Dáil debates

Thursday, 3 June 2021

An Bille um an Naoú Leasú is Tríocha ar an mBunreacht (Ceart chun Tithíochta) 2020: An Dara Céim [Comhaltaí Príobháideacha] - Thirty-ninth Amendment of the Constitution (Right to Housing) Bill 2020: Second Stage [Private Members]

 

7:35 pm

Photo of Bríd SmithBríd Smith (Dublin South Central, People Before Profit Alliance)

There are critics in this House who will argue that this Bill will not build a single house and we all know who they are. It is a tiresome response from those who have presided over the State for the past ten years as the housing crisis has become the catastrophe it is today and a generation has been scarred from the failure of the State to provide a basic necessity to its people.

Normal ordinary people have a desire for secure and permanent shelter. The only way they think they can do it in this country is to own their own home because there is no long-term rental security, even after all the days and fights of the Land League in the 1800s. It is not deep in the psyche of ordinary people to own their own property - it is deep in the psyche of the wealthy elite in this country to profit from property. The nexus of estate agents, financiers, consultants, stockbrokers, builders, developers and the legal apparatchiks around them all make sure that housing policy is made for them and our laws and legislation are made for them, from Planning and Development Acts to tax laws and law-and-order Acts.

There is always a housing crisis for the poorest in society but it is not a crisis that is a mistake. It is a crisis that indicates how the system works and is meant to work on behalf of the cohort of the wealthy. We commodify housing on behalf of the elite. We create a scarcity of public housing on their behalf. We watch for decades as homeless numbers rise and rents rocket. Now we watch as vultures and cuckoos snatch available homes with the promise that the State will pay exorbitant leases for them for 25 years and then hand back the homes to them in good condition 25 years later.

We have scrapped rules and regulations on sizes, on aspects of property, on the height of property and on the standards we expect them to be built to. We treat builders and developers as if they had some need for profit that was a natural occurrence of God and needed to be accommodated. We do this even as the crisis worsens before our eyes. We have a range of justifications and reasons for doing this, but we do it mostly because it suits the cohort I speak about.

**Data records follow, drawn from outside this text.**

- GeS4Sc2 in Fd-3m: r²SCAN ρ 3.064 g/cm³, avg. NN distance rNN 2.550 Å, a 10.80 Å, average of the 4 shortest interatomic distances from the S site 2.578 Å
- Al2Cu2HgS5 in Cm: r²SCAN ρ 4.575 g/cm³, avg. NN distance rNN 2.283 Å, a 19.84 Å, b-axis length 3.770 Å, c 5.456 Å, cell angle beta (conventional cell) 105.5 °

compound; space group; functional; result
ScZr2Ni4Ge4; Immm; DFT (r2SCAN); "electric field gradient V_zz at Sc 0.38 ×10²¹ V/m²; η_Q(Sc) 0.95; Sc quadrupolar coupling constant C_Q (absolute value) 2.04 MHz; Sc NQR frequency ν_NQR (highest line) 0.395 MHz; electric field gradient V_zz at Zr -4.49 ×10²¹ V/m²; η_Q(Zr) 0.77"
AgCuMnCl6; C2/c; r²SCAN+U; "electric field gradient V_zz at Ag 4.55 ×10²¹ V/m²; η_Q(Ag) 0.27; electric field gradient V_zz at Cu -14.8 ×10²¹ V/m²; η_Q(Cu) 0.00; Cu quadrupolar coupling constant C_Q (absolute value) 78.9 MHz; Cu NQR frequency ν_NQR (highest line) 39.4 MHz"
{"compound": "TaTi2Mo3", "space_group": "P4/mmm, tetragonal", "method": "DFT (PBEsol)", "bulk modulus [GPa]": 202}
{"compound": "Sc3Zr3Ru3CuPt2", "space_group": "Imm2, orthorhombic", "method": "DFT (PBEsol)", "mean distance from Cu to its 8 nearest neighbours [Å]": 2.775}
{"compound": "K2ThBr6", "space_group": "P-31m, trigonal", "system": "under uniaxial strain of +1% in the [11-20] direction", "method": "HSE06+D3(BJ)", "remark": "without LO-TO splitting", "highest zone-center phonon frequency [cm-1]": 181}
{"compound": "ScSi", "space_group": "Cmcm", "system": "on the lattice of YSi", "method": "AM05", "density of states within about 0.2 eV of the Fermi level [states/eV per atom]": 0.603, "mean Fermi velocity [10⁵ m/s]": 3.777}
First-principles data

| formula | system | method | remark | min. d(N–Mo), adsorbate N to surface Mo [Å] | min. d(Hf–O), adsorbate Hf to surface O [Å] | largest change in d(Hf–N) from the free to the adsorbed molecule [Å] | largest change in d(Hf–C) from the free to the adsorbed molecule [Å] | largest change in d(C–N) from the free to the adsorbed molecule [Å] |
|---|---|---|---|---|---|---|---|---|
| HfCp(NMe2)3 adsorbed on Mo(110), with half a layer of O in threefold hollows (2×1) | coverage 0.89 per nm², intact | r2SCAN+rVV10 | at best metastable, as a reacted form is lower in r2SCAN+rVV10 | 2.32 | 2.23 | 0.291 | 0.076 | 0.034 |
DFT results

At the MS0 level, cubic NbFeF6 (Fm-3m, #225) (AFM stacking of FM (311) layers) shows a magnetization M of 0.00 μB/atom. According to GGA-PBEsol, Fe4IrGa5 (P4/mmm) has a magnetization M of 0.24 μB/atom. According to r²SCAN+SOC, rhombohedral MoLa2MgO6 (R-3, #148) has a magnetization M of 0.20 μB/atom. At the GGA-PBEsol level, Mn2FeCo4Ni5 (Pmm2) (+3% biaxial strain in the (001) plane) shows a magnetization M of 1.32 μB/atom.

Computed values

With ωB97X-D3(BJ), we obtain for gaseous BH2(NMe3)⁺ (singlet, cation of: dihydrido(trimethylamine)boron) a Hirshfeld charge on B of 0.29 e, a Hirshfeld atomic charge of each terminal H bound to the B centre of -0.02 e and a Hirshfeld charge on the trimethylamine ligand of 0.75 e.

Calculations on gaseous BCl(AsH3) (name: (arsine)chloroboron) with ωB97X-D3(BJ) (remark: the neutral has a lower form) yield a Hirshfeld charge on B of -0.01 e, a Hirshfeld charge on Cl of 0.00 e and a Hirshfeld charge on the arsine ligand of 0.01 e.

Calculations on gaseous BH3(OH2) (name: aquatrihydridoboron) with ωB97X-D3(BJ) yield a Hirshfeld charge on B of -0.04 e, a Hirshfeld atomic charge of each terminal H bound to the B centre of -0.11 e and a Hirshfeld charge on the aqua ligand of 0.34 e.

Calculations on gaseous BCl3(thf)⁻ (doublet, rearranged, anion of: trichloro(tetrahydrofuran)boron) with ωB97X-D3(BJ) yield a Hirshfeld charge on B of 0.10 e, a lowest Cl Hirshfeld atomic charge of -0.28 e, a highest Hirshfeld charge on any Cl atom of -0.26 e, a Hirshfeld spin density on B of 0.00 and a Hirshfeld spin density on each chlorine atom of 0.00.

With ωB97X-D3(BJ), we obtain for gaseous B(AsH3)⁺ (singlet, cation of: (arsine)boron) a Hirshfeld charge on B of 0.38 e and a Hirshfeld charge on the arsine ligand of 0.62 e.

Calculations on gaseous BH3(SMe2)⁺ (doublet, cation of: (dimethyl sulfide)trihydridoboron) with ωB97X-D3(BJ) yield a Hirshfeld charge on B of 0.09 e, a lowest Hirshfeld charge on a terminal H atom bonded to the central B of -0.01 e, a maximum Hirshfeld charge among terminal H ligands on the B center of 0.10 e, a Hirshfeld charge on the dimethyl sulfide ligand of 0.72 e, a Hirshfeld spin density on B of 0.43 and a lowest Hirshfeld atomic spin population of any monatomic H ligand on the central B of 0.02.

Calculations on gaseous BMeCl2⁺ (doublet, cation of: dichloro(methyl)borane) with ωB97X-D3(BJ) yield a Hirshfeld charge on B of 0.27 e, a Hirshfeld charge on the CH₃ ligand of 0.34 e, a lowest Cl Hirshfeld atomic charge of 0.17 e, a highest Hirshfeld charge on any Cl atom of 0.22 e, a Hirshfeld spin density on B of 0.14 and an integrated Hirshfeld spin density on the methyl group of 0.51.

Calculations on gaseous BOBr⁺ (doublet, cation of: bromooxoboron) with ωB97X-D3(BJ) yield a Hirshfeld charge on B of 0.49 e, a Hirshfeld charge on O of 0.03 e, a Hirshfeld charge on Br of 0.48 e, a Hirshfeld spin density on B of -0.01, a Hirshfeld spin density on O of 0.75 and a Hirshfeld spin density on Br of 0.26.

Calculations on gaseous BMe3(NH3) (name: amminetrimethylboron) with ωB97X-D3(BJ) yield a Hirshfeld charge on B of 0.06 e, a charge per CH3 ligand (Hirshfeld) of -0.15 e and a Hirshfeld charge of the ammine ligand of 0.39 e.

Calculations on gaseous BHMeCl⁻ (doublet, anion of: chloro(methyl)borane) with ωB97X-D3(BJ) (remark: the ion is at best metastable) yield a Hirshfeld charge on B of -0.24 e, a Hirshfeld (stockholder) charge of the terminal H directly attached to the central B of -0.14 e, a Hirshfeld charge on the CH₃ ligand of -0.28 e, a Hirshfeld charge on Cl of -0.34 e, a Hirshfeld spin density on B of 0.70 and a net Hirshfeld spin population at the lone H ligand of the central B of 0.06.

With ωB97X-D3(BJ), we obtain for gaseous BH(AsH3)⁺ (doublet, rearranged, cation of: (arsine)hydridoboron) a Hirshfeld charge on B of 0.23 e and a Hirshfeld spin density on B of 0.19.

Calculations on gaseous B(CO)⁻ (triplet, anion of: carbonylboron) with ωB97X-D3(BJ) yield a Hirshfeld charge on B of -0.56 e, a sum of Hirshfeld atomic charges over the CO ligand of -0.44 e, a Hirshfeld spin density on B of 0.86 and an integrated spin density on the CO ligand (Hirshfeld partitioning) of 1.14.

DFT results

Cu2 Ge1 Mg1 Te4 (I-42m, tetragonal), holes by r2SCAN+SOC (remark: The undoped crystal's own electrons and holes change the coefficient by 10 μV/K or more up to 10¹⁸ per cm³ at 300 K, up to 10¹⁹ at 600 K and up to 10²⁰ at 900 K, and the second set's often at heavier doping and lower temperature too. Those values hang on the gap, and on giving electrons and holes the same relaxation time. r2SCAN usually makes a gap too narrow. HSE06 gives these bands a gap of 0.71 eV) => Seebeck coefficient at 300 K (doping 1e+18 per cm³) 411 μV/K, Seebeck coefficient at 300 K (doping 1e+19 per cm³) 248 μV/K, Seebeck coefficient at 300 K (doping 1e+20 per cm³) 93 μV/K, Seebeck coefficient at 300 K (doping 1e+21 per cm³) 34 μV/K
P1 S2 Se2 Y1 (P-1, triclinic), holes by HSE06+SOC => Seebeck coefficient at 300 K (doping 1e+18 per cm³) 625 μV/K, Seebeck coefficient at 300 K (doping 1e+19 per cm³) 428 μV/K, Seebeck coefficient at 300 K (doping 1e+20 per cm³) 237 μV/K, Seebeck coefficient at 300 K (doping 1e+21 per cm³) 80 μV/K
CdGa4As4S (R3m), electrons by r2SCAN+SOC => Seebeck coefficient at 300 K (doping 1e+18 per cm³) -153 μV/K, Seebeck coefficient at 300 K (doping 1e+19 per cm³) -46 μV/K
copper indium gallium telluride (Cu2InGaTe4) (I-42m, tetragonal), free carriers (electrons) by r2SCAN+SOC (remark: The undoped crystal's own electrons and holes change the coefficient by 10 μV/K or more up to 10¹⁸ per cm³ at 300 K, up to 10¹⁹ at 600 K and up to 10¹⁹ at 900 K, and the second set's often at heavier doping and lower temperature too. Those values hang on the gap, and on giving electrons and holes the same relaxation time. r2SCAN usually makes a gap too narrow. HSE06 gives these bands a gap of 0.62 eV) => Seebeck coefficient at 300 K (doping 1e+18 per cm³) -275 μV/K, Seebeck coefficient at 300 K (doping 1e+19 per cm³) -158 μV/K, Seebeck coefficient at 300 K (doping 1e+20 per cm³) -48 μV/K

DFT results

Calculations on Ga₂Pt₄Ir₁₅Ni₆ (C2/m) with DFT (r2SCAN) (remark: the magnetic order is undecided) yield a largest atomic moment of 0.67 μB, a magnetisation of 0.13 T, a size of the spin polarisation at Fermi level of 21 % and a lead of parallel spins over the best other order of 1 meV per magnetic atom.

With DFT (r2SCAN), we obtain for Fe₄LuP₂ (P4₂/mnm) a largest atomic moment of 2.66 μB, a magnetisation of 1.26 T, a size of the spin polarisation at Fermi level of 60 % and a lead of parallel spins over the best other order of 41 meV per magnetic atom.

Simulation summary

DFT (LDA) gives the WGeSi (100) surface (space group I4mm) (film thickness 4.9 Å) a density of states within about 0.2 eV of the Fermi level of 0.465 states/eV per atom.
DFT (LDA) gives the Zr2Fe (101) surface (space group I4/mcm) (film thickness 6.3 Å) a density of states within about 0.2 eV of the Fermi level of 1.367 states/eV per atom.
PBE+D3(BJ) predicts that a film with its surfaces parallel to the (101) planes of CuO (roughly 8 angstroms thick) has a density of states within about 0.2 eV of the Fermi level of 0.691 states/eV per atom.
DFT-PBE gives NbW2Mo2 (space group C2/m) a density of states within about 0.2 eV of the Fermi level of 0.465 states/eV per atom.
DFT-PBEsol predicts that the (110) surface of B2 WMo (space group Pm-3m) (6.7 Å film) (remark: doubtful: the k-mesh, or the interpolation on it, may be too coarse) has a density of states within about 0.2 eV of the Fermi level of 0.836 states/eV per atom.
PBE+D3 gives the fcc Cu (111) surface (film thickness 10.3 Å) a density of states within about 0.2 eV of the Fermi level of 0.305 states/eV per atom.
DFT-PBE gives PtTe (space group R-3m) a density of states within about 0.2 eV of the Fermi level of 0.473 states/eV per atom and a mean Fermi velocity of 7.738 10⁵ m/s.
DFT (LDA) gives Au (space group Im-3m) (remark: doubtful) a density of states within about 0.2 eV of the Fermi level of 0.275 states/eV per atom.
crystal	symmetry	case	functional	formation energy E_f [eV]
Hf₈CN₇	#10	neutral Nᵢ defect, 32-atom cell, chemical potentials of the pure elements	PET-OMat-S (machine-learned potential)	2.29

{"formula": "silver aluminum telluride (AgAlTe₂)", "sg": "Pmn2₁", "xc": "PET-MAD-S 1.6 (machine-learned potential)", "atomic volume [Å3/atom]": 31, "expt.": "AgAlTe2 (I-42d): volume = 29.31 Å³/atom (diffraction)"}
{"formula": "Hf₆W₃PdAu₂", "sg": "Cmmm", "xc": "DFT (r2SCAN)", "density of states within about 0.4 eV of the Fermi energy [states/eV per atom]": 0.712, "max. Γ phonon freq. (computed cell) [cm⁻¹]": 169.2, "ΔE_mix vs. P4/mmm Hf₂WPd and P4/mmm Hf₂WAu [meV per atom]": 4.120}
{"formula": "In₅P₄Sb", "sg": "I-4m2", "xc": "evGW0@r2SCAN", "computed lowest direct bandgap [eV]": 0.767}
{"formula": "In₂Ga₂PSbAs₂", "sg": "Pm", "xc": "B3LYP+SOC", "atomic volume [Å3/atom]": 28}
{"formula": "Ba₄BiAsO₈", "sg": "Cmmm", "case": "-0.75% uniaxial strain along [100]", "xc": "MACE-MPA-0 (machine-learned potential)", "atomic volume [Å3/atom]": 17}
{"formula": "TiZrCu2", "sg": "P4mm", "xc": "MACE-MPA-0 (machine-learned potential)", "frequency of the lowest Γ-point optical mode (negative values denote imaginary frequencies) [cm⁻¹]": 129.8}
{"formula": "Fr2TlInCl6", "sg": "Fm-3m", "xc": "hybrid DFT (HSE06)", "formation energy per atom [eV/atom]": -1.6}
{"formula": "BeCd₂ZnS₄", "sg": "R3m", "xc": "DFT (r2SCAN)", "atomic volume [Å3/atom]": 21}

| formula | symmetry | case | functional | remark | defect formation energy [eV] |
|---|---|---|---|---|---|
| tetragonal CaMg₂Cu₂ | I4/mmm, No. 139 | neutral antisite calcium on the copper sublattice, 25-atom cell, from the pure elements | HSE06 hybrid DFT | doubtful: it includes the strain energy of another functional's geometry | 2.0 |
| hexagonal Mg₃RhPd₂Ga₃ | P-62m, No. 189 | neutral magnesium vacancy defect, 27-atom cell, from the pure elements | DFT (PBEsol) | - | 2.0 |
| triclinic CaRhAl₁₁ | P-1, No. 2 | neutral interstitial aluminum, 26-atom cell, from the pure elements | r2SCAN meta-GGA | doubtful | 2.6 |
| Zr2NiAl8 | P4/mmm | neutral Zr interstitial, 44-atom cell, from the pure elements | PET-OMAD-S (machine-learned potential) | - | -0.2 |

AgHgOBr [Pmma]
functional: DFT-HSE06
calculated direct band gap: 1.84 eV

monoclinic CoFeVO<sub>5</sub> [C2/m]
functional: r2SCAN+U
calculated direct band gap: 1.89 eV

tetragonal Ba<sub>2</sub>CrWO<sub>6</sub> [I4/mmm]
functional: DFT-r2SCAN
calculated direct band gap: 0.80 eV

rhombohedral TlBiGe<sub>3</sub>Te<sub>5</sub> [R3m]
functional: DFT-HSE06
calculated direct band gap: 0.32 eV

SrZn2OS2 [Imm2]
functional: DFT-HSE06
calculated direct band gap: 3.61 eV
theoretical density: 4.21 g/cm³
energy above the lowest-energy combination of other phases: -4 meV per atom

orthorhombic Bi<sub>2</sub>O<sub>2</sub>S [Pnma]
functional: DFT-HSE06
calculated direct band gap: 2.01 eV

monoclinic β-MoO<sub>3</sub>, spin-restricted
functional: r2SCAN+U
calculated direct band gap: 2.28 eV
experiment: MoO3 (orthorhombic alpha-MoO3, Pnma): smallest direct gap 3.2 eV (nanostructure, diffuse reflectance spectroscopy)

rhombohedral GdYb<sub>3</sub>O<sub>4</sub>F [R3m]
functional: DFT-r2SCAN
calculated direct band gap: 0.07 eV

monoclinic Ra<sub>2</sub>MgCl<sub>6</sub> [P2<sub>1</sub>/c]
functional: DFT-HSE06
calculated direct band gap: 6.55 eV

LiAlSe2 (lithium aluminum diselenide) [I-42d]
functional: DFT-HSE06
calculated direct band gap: 4.00 eV
theoretical density: 3.41 g/cm³
energy above the lowest-energy combination of other phases: -91 meV per atom
experiment: LiAlSe2 (Pna21): band gap 3.6 eV (powder, optical band gap)

cubic Rb<sub>2</sub>NaBiCl<sub>6</sub> [Fm-3m]
functional: HSEsol
calculated direct band gap: 4.81 eV
calculated E<sub>g</sub>^SOC: 3.71 eV
theoretical density: 3.32 g/cm³
energy above the lowest-energy combination of other phases: 27 meV per atom

3R-CuRhO<sub>2</sub>
functional: DFT-r2SCAN
calculated direct band gap: 1.47 eV

rhombohedral RbBiS<sub>2</sub> [R-3m]
functional: DFT-r2SCAN
calculated direct band gap: 2.07 eV

tetragonal NaLi<sub>4</sub>GaS<sub>4</sub> [I-4]
functional: HSEsol
calculated direct band gap: 3.86 eV
theoretical density: 2.25 g/cm³

CsAlCl4 [I41/a]
functional: DFT-HSE06
calculated direct band gap: 6.93 eV

orthorhombic K<sub>2</sub>Hg<sub>2</sub>O<sub>3</sub> [Pmmn]
functional: DFT-r2SCAN
calculated direct band gap: 2.42 eV

tetragonal SrMg<sub>2</sub>P<sub>2</sub> [I4/mmm]
functional: DFT-HSE06
calculated direct band gap: 1.97 eV
theoretical density: 2.92 g/cm³
energy above the lowest-energy combination of other phases: 140 meV per atom

cubic Cs<sub>2</sub>TlBF<sub>6</sub> [Fm-3m]
functional: DFT-HSE06
calculated direct band gap: 6.79 eV

rhombohedral Sm<sub>2</sub>O<sub>3</sub> [R-3c]
functional: DFT-HSE06
remark: 4f levels left out
calculated direct band gap: 5.86 eV
experiment: Sm2O3 (cubic, Ia-3): band gap 5.0 eV

tetragonal RbMnO<sub>2</sub> [I-42d]
functional: DFT-HSE06
calculated direct band gap: 0.91 eV

K2Ta3Cl9 [C2/m]
functional: DFT-HSE06
calculated direct band gap: 1.92 eV

monoclinic Be<sub>2</sub>(SO<sub>4</sub>)F<sub>2</sub> [C2]
functional: DFT-PBE
calculated direct band gap: 6.92 eV

BaSi3P2Se4 [P21]
functional: DFT-HSE06
calculated direct band gap: 2.30 eV

triclinic Cu<sub>2</sub>PtI<sub>4</sub> [P-1]
functional: HSE06+D3
calculated direct band gap: 1.67 eV
theoretical density: 7.08 g/cm³
energy above the lowest-energy combination of other phases: 56 meV per atom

The State and past governments have a deep resistance to the rights of citizens. It has failed to legislate for the rights of children with disabilities such as autism, the educational rights of people or even something as basic as housing. For years, we have talked reverentially about the our constitutional respect for private property rights. We have never accepted that constitutional priority for private rights over the common good. It does not explain all the failures of the State but others seem to think that defending this lack of action will allow the State off the hook on the basis that we cannot do anything because of private property rights.

Let us change that priority now. Let us push the balance in the other direction and give people the right to housing and decent accommodation. We should not accept the excuse that the Constitution stands in their way because it will be used in the future repeatedly to stop us really improving housing policy in this country. We have to start now to defend people's basic right and their basic human need over the right of someone else to profit from their misery.

We also have to start looking at what we are doing to our cities and towns in the terrible planning decisions that are being made without any democratic oversight by locally elected councillors. That has to end. If it does not end, we will see, as has been said by other Deputies, a mass angry movement on the streets like this House has never seen before.